Remembering How To Live

The real challenge is, and has always been, remembering how to live. ~Ian Mackenzie

This morning the thermometer on the back deck says -9 when I walk into the kitchen to feed the cats after rolling out of bed.  I haven’t been getting up in a very timely manner lately: No work schedule, the sun not rising until 7:50am, plus frigid temperatures means there’s not a lot of incentive for getting up early.  At some point, this will probably shift, but for now, it is what it is.  I’m trying not to fight with myself over the little things. But this lack of routine is throwing me off balance, and sometimes I feel like I have forgotten how to live in the modern world of appointments, deadlines, meetings, phone calls, and quality assurance programs.

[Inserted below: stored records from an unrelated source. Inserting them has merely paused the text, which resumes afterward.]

Simulation summary

[DFT (PBEsol)] In₄SbAs₃ (P3m1), (0001) in-plane biaxial strain of -1.6%: energy difference ΔE with respect to the unstrained lattice = 5.157 meV/atom, direction-averaged in-plane stress σip (positive for tension) = -1.776 GPa
[SevenNet-0 (machine-learned potential)] In2Ga2P2SbAs (Pmm2): E_form = -0.22 eV atom⁻¹
[DFT (PBEsol)] Cd₂SeS (P-4m2): GH = 16.25 GPa, E_VRH = 44.48 GPa, elastic stiffness coefficient c11 = 84.07 GPa, elastic stiffness coefficient c12 = 35.44 GPa, elastic stiffness coefficient c13 = 50.36 GPa
[PBE+U] MnBi₂VO₆ (C2/c): E_form = -1.95 eV atom⁻¹
[optB88-vdW] TaReS₄ (P-6m2): softest optical mode frequency at q = 0 (negative if unstable) = 28.72 cm^-1
[GFN1-xTB (tight binding)] Ge₂Si (P3m1): volume = 23.5 Å³ per atom
[DFT (r2SCAN)] 4H-ZnS (P63mc): electron effective mass m* = 0.20 m_e [experiment: ZnS (phase not stated): electron mass = 0.28 m_e (300 K)]
[DFT (PBEsol)] hawleyite (CdS): ΔE relative to P63mc = 0.53 meV/atom
[r²SCAN+rVV10] TiNbCo₄Al₂ (Pmm2): calculated VBM–CBM gap = 0.00 eV
[LDA (VWN)] InGa₃P₄ (Cm): calculated VBM–CBM gap = 1.02 eV
[DFT (PBE)] MnFePd₂ (I-4m2) (remark: not the ground state): calculated VBM–CBM gap = 0.00 eV
[DFT (PBE)] Sr2ScSbO6 (I4/m) (remark: doubtful): directional harmonic mean hole mass ⟨1/mh*⟩⁻¹ = 1.984 m_e
[DFT (r2SCAN)] Sr₃VMoO₇ (I4mm) (remark: doubtful): density of states within about 0.4 eV of the Fermi energy = 0.277 states/eV per atom, spin polarization around the Fermi energy = 29.77 %, maximum site-projected spin moment = 1.254 μ_B
[GFN1-xTB (tight binding)] In₂Al₃P₃As₂ (R3m), +2.4% biaxial strain parallel to (0001), zero out-of-plane strain: energy difference ΔE with respect to the unstrained lattice = 12.13 meV/atom, direction-averaged in-plane stress σip (positive for tension) = 3.306 GPa
[MACE-MPA-0 (machine-learned potential)] Cu₂NiSn (Pm): softest optical mode frequency at q = 0 (negative if unstable) = 86.60 cm^-1
[r²SCAN+D3(BJ)] LiH₂N (Fddd) (remark: doubtful: it includes the strain energy of another functional's geometry): ΔE relative to I-4 = 1.35 meV/atom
Computed values

PBEsol run on La3YO6 (Pm), -1.5% biaxial strain in the (001) plane, other dimensions held finished: elastic strain energy = 6.306 meV/atom, mean in-plane stress σ∥ (positive = tensile) = -4.240 GPa
LDA run on CoPt₇Ni₆ (C2/m), +1.5% uniaxial strain along [001] finished: electronic density of states near the Fermi level (within about 0.4 eV) = 1.520 states/eV per atom, spin polarisation of the electronic states near the Fermi level = -25.43 %, maximum site-projected spin moment = 1.771 Bohr magnetons, elastic strain energy = 1.948 meV/atom, axial stress under uniaxial loading (tensile positive) = 3.323 GPa
PBE run on B₄NP₃ (R3m) finished: mean atomic volume = 10.4 Å³ per atom
HSE06@PBE run on ordered In₀.₅Al₀.₅Sb (Cm) finished: theoretical minimum vertical band gap = 1.126 eV
PBE+D3(BJ) run on Bi₂Sb₄Se₂Te₇ (C2/m), +2.4% uniaxial strain along [010] finished: lattice parameter along the a axis = 21.95 Å, b = 4.345 Å, c-axis length = 10.04 Å, ρ_calc = 6.972 g/cc, mean nearest-neighbor separation = 3.008 Å, shortest Sb–X distance (X in the first shell) = 2.966 Å
PBE+D3(BJ) run on SnSeTe (P3m1), at 2 GPa finished: density of states at the Fermi level = 0.488 states/eV per atom, mean magnitude of the group velocity on the Fermi surface = 6.967 10⁵ m/s
PBEsol run on Y₅GaN₆ (P6̄m2) finished: hole effective mass (harmonic mean over directions) = 0.305 m0, Voigt–Reuss–Hill shear modulus = 43.45 GPa, Hill-averaged Young's modulus = 117.9 GPa, Hill-averaged Poisson ratio = 0.357
PET-MAD-S 1.6 (machine-learned potential) run on YScAlN₃ (P3m1) finished: single-crystal elastic constant C44 = 129.1 GPa, Hill-averaged Poisson ratio = 0.235, polycrystalline longitudinal sound velocity = 8.426 km/s, transverse sound velocity vt of the polycrystalline aggregate = 4.957 km/s, Debye temperature (elastic) = 727.5 K
r2SCAN run on W₂MoN₃ (P6̄m2) finished: electronic density of states near the Fermi level (within about 0.2 eV) = 0.531 states/eV per atom, Voigt–Reuss–Hill shear modulus = 156.7 GPa, Hill-averaged Young's modulus = 412.4 GPa, single-crystal elastic constant C11 = 665.3 GPa, single-crystal elastic constant C12 = 191.6 GPa, single-crystal elastic constant C13 = 244.5 GPa
r2SCAN run on Al₂NP (Ima2) finished: mean atomic volume = 15.0 Å³ per atom
PBE run on InAl₂PAs₂ (I4̄m2) finished: me* = 0.10 m0
r2SCAN run on ordered Ta₀.₅Nb₀.₅P (P3m1) (remark: doubtful) finished: electronic density of states near the Fermi level (within about 0.2 eV) = 0.423 states/eV per atom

I feed the cats, switch on the coffee maker, and since my four year old is still in her room waking up while my spouse drinks his coffee, I figure I should head outside.  The sun is shining, there is no wind, and I am craving some fresh air, cold temps be damned.  I pull on my fleece-lined long underwear, don a hat and face-mask, add an extra scarf just in case and head down to the lake.  On a whim I grab my skate skis in the event that it looks like it might work to do a lap.

Sometimes, if the snow’s just right – not too much, packed down, no big bare ice patches – I can skate ski around the lake’s perimeter, and it’s almost like being on a groomed trail.  Almost.  Better than not skiing at all.  A practice in embracing what’s available just out the back door, anyway.

I get down to the dock, slip my feet into my ski boots, clip into my skis and push off.  And away I go.

The ice creaks and groans and cracks as I glide across the frozen white expanse, and the wind is bitter when I face it head on.  But my body is warm, my face basking in the sunlight and my lungs appreciative of the fresh air despite its frigid nature.  It is cold, but it is worth it to be out.

The sky is always vivid blue on days that are below zero and clear, and this morning is no exception.  There’s a vibrancy in the air, like little hints of the kind of anticipation that feels good, hanging in the air as I breathe in and out.  Time stands still as I reach the dock again after making my loop, and I sit down to change out of my ski boots.  I look up and see a grey fox’s tail disappear into the forest through a shimmer of sparkling white sunshine, and I remember that I know how to live.